Instructions to follow: Find the line holding "When ScFe6Sn6 (space" in the entries below. Give it again exactly, along with every line after it up to and including the line holding "When zincblende indium".

▬▬▬▬▬▬

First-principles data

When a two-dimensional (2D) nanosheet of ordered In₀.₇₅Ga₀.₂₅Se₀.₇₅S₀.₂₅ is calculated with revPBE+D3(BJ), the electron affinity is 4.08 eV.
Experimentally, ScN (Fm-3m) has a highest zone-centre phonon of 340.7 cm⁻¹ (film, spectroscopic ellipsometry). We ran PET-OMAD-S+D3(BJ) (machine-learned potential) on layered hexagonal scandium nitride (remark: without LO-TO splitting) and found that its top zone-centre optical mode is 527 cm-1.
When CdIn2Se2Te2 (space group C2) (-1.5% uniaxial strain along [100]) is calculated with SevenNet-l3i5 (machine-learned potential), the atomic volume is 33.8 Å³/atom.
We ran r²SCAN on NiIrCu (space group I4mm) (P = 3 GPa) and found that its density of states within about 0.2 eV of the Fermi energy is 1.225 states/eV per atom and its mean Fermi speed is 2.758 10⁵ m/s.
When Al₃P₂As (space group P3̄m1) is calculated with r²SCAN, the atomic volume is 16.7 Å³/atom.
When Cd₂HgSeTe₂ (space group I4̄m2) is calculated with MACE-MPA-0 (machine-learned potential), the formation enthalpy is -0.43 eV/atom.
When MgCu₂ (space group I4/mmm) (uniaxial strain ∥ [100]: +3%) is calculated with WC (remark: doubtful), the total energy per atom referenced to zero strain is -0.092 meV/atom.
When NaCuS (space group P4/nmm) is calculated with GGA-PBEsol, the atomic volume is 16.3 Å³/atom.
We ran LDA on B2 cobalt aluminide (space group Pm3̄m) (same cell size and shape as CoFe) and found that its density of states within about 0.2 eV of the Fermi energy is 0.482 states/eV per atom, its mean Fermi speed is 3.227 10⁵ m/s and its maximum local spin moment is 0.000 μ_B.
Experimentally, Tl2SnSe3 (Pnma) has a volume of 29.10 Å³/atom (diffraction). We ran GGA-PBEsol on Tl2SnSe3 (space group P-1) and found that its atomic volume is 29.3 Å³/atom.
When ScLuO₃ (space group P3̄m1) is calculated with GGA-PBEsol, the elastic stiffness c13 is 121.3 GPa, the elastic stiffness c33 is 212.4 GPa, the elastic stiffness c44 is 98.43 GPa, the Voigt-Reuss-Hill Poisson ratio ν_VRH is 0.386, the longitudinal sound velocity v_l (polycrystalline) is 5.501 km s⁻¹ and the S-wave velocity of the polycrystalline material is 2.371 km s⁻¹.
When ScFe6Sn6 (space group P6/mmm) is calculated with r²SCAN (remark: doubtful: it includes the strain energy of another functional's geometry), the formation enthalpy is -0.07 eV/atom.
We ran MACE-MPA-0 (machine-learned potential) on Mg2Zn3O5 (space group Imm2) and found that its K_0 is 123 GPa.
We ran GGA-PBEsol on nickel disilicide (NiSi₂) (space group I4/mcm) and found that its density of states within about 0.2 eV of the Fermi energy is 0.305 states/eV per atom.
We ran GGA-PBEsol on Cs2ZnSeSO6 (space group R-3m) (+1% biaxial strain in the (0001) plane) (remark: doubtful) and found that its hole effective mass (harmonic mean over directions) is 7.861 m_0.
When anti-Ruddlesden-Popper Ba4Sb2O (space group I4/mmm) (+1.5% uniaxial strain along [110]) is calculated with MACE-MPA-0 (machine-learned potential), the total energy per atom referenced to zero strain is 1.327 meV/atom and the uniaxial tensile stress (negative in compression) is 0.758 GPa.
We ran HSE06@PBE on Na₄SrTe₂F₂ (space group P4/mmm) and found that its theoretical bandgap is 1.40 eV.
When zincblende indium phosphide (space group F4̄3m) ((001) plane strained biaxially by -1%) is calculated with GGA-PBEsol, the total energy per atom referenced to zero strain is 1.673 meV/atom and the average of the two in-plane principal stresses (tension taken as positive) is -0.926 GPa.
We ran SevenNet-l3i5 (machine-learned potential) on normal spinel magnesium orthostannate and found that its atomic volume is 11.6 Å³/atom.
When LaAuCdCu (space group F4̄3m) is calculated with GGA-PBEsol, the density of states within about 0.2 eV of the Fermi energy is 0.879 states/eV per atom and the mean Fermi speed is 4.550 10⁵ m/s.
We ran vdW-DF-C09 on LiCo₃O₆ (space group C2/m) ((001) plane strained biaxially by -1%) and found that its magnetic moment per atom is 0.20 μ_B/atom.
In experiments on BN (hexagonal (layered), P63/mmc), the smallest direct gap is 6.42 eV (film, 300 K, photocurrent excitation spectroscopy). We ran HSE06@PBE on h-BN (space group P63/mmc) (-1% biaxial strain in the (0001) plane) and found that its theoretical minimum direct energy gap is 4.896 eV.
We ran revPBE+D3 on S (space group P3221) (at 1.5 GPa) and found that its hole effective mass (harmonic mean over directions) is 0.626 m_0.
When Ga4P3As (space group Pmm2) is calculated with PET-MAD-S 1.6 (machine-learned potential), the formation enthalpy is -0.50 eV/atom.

▬▬▬▬▬▬

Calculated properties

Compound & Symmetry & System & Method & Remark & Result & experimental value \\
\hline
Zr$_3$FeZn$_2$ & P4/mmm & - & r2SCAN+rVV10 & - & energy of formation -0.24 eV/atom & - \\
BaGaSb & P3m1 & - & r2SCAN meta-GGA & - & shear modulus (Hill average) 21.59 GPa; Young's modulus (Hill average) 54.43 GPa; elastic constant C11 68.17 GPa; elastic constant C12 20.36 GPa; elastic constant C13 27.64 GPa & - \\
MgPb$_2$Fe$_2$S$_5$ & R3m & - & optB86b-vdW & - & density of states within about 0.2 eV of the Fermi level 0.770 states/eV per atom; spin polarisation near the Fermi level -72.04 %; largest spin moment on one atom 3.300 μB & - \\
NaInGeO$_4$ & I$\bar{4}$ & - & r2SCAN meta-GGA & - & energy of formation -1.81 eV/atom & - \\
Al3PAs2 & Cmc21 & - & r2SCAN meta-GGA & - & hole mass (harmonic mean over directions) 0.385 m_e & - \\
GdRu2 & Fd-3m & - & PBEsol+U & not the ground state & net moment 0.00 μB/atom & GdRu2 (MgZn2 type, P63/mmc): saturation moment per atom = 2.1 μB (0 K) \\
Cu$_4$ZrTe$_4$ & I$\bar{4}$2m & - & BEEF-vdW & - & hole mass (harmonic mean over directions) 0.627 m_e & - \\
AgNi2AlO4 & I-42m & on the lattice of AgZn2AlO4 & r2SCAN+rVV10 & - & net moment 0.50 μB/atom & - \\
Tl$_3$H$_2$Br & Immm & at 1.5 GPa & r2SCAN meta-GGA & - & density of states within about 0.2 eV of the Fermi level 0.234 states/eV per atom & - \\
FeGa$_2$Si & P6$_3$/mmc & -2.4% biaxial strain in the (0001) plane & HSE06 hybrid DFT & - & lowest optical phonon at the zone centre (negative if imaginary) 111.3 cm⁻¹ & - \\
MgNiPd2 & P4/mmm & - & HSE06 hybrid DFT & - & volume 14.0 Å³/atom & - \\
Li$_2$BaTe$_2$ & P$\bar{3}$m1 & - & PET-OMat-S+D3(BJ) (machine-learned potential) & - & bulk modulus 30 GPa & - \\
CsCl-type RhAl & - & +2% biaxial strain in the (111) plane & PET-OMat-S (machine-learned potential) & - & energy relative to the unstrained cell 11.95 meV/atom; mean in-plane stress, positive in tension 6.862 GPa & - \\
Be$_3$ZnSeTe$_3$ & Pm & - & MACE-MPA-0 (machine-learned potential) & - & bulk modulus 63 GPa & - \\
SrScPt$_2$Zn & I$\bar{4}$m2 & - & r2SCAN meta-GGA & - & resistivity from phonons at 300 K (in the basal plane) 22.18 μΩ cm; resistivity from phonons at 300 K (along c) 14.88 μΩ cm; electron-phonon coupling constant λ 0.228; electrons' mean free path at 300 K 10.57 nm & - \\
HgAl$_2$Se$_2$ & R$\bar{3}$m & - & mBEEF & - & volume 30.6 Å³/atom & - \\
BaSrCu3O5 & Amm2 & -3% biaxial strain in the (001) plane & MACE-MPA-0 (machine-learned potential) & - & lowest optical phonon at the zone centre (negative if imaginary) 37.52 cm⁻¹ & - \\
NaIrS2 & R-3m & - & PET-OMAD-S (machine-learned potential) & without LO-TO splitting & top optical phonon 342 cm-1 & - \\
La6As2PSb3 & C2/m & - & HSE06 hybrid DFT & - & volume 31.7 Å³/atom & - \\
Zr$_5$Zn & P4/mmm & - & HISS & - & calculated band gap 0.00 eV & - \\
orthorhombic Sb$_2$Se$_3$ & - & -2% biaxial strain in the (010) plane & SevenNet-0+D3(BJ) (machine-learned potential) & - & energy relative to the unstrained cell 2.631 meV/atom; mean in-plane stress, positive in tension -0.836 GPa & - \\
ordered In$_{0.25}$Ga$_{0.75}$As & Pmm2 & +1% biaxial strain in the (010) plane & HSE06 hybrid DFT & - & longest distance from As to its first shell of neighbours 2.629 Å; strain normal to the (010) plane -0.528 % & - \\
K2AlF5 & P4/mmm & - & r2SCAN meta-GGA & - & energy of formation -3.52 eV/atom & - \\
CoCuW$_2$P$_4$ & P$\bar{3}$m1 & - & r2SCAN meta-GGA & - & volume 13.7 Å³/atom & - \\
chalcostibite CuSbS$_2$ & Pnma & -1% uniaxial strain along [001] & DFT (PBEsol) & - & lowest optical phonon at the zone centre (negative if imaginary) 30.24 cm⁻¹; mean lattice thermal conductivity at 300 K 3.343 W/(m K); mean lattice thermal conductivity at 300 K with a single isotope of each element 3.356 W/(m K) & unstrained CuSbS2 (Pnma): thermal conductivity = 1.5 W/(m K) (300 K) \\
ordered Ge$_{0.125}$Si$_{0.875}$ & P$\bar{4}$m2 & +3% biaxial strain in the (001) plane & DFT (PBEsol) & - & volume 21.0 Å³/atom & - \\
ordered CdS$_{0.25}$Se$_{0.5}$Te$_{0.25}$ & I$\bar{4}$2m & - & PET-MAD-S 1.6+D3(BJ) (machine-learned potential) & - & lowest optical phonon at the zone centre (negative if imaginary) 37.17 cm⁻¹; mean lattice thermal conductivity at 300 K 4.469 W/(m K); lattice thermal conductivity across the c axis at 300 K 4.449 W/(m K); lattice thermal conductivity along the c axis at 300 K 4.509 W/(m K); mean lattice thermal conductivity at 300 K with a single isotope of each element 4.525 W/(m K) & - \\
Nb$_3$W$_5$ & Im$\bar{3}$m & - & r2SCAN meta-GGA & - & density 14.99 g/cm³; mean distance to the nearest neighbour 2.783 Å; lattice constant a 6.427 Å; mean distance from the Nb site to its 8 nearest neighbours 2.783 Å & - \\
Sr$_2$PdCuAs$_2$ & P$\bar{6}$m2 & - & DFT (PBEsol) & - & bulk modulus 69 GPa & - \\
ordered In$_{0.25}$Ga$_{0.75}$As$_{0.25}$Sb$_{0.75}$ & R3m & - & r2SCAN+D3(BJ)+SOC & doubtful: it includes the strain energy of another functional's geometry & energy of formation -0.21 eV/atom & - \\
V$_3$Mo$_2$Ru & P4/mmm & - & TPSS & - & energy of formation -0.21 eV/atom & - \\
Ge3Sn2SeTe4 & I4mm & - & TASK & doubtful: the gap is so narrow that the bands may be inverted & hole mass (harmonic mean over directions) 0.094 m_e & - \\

▬▬▬▬▬▬

Written reply:
When ScFe6Sn6 (space group P6/mmm) is calculated with r²SCAN (remark: doubtful: it includes the strain energy of another functional's geometry), the formation enthalpy is -0.07 eV/atom.
We ran MACE-MPA-0 (machine-learned potential) on Mg2Zn3O5 (space group Imm2) and found that its K_0 is 123 GPa.
We ran GGA-PBEsol on nickel disilicide (NiSi₂) (space group I4/mcm) and found that its density of states within about 0.2 eV of the Fermi energy is 0.305 states/eV per atom.
We ran GGA-PBEsol on Cs2ZnSeSO6 (space group R-3m) (+1% biaxial strain in the (0001) plane) (remark: doubtful) and found that its hole effective mass (harmonic mean over directions) is 7.861 m_0.
When anti-Ruddlesden-Popper Ba4Sb2O (space group I4/mmm) (+1.5% uniaxial strain along [110]) is calculated with MACE-MPA-0 (machine-learned potential), the total energy per atom referenced to zero strain is 1.327 meV/atom and the uniaxial tensile stress (negative in compression) is 0.758 GPa.
We ran HSE06@PBE on Na₄SrTe₂F₂ (space group P4/mmm) and found that its theoretical bandgap is 1.40 eV.
When zincblende indium phosphide (space group F4̄3m) ((001) plane strained biaxially by -1%) is calculated with GGA-PBEsol, the total energy per atom referenced to zero strain is 1.673 meV/atom and the average of the two in-plane principal stresses (tension taken as positive) is -0.926 GPa.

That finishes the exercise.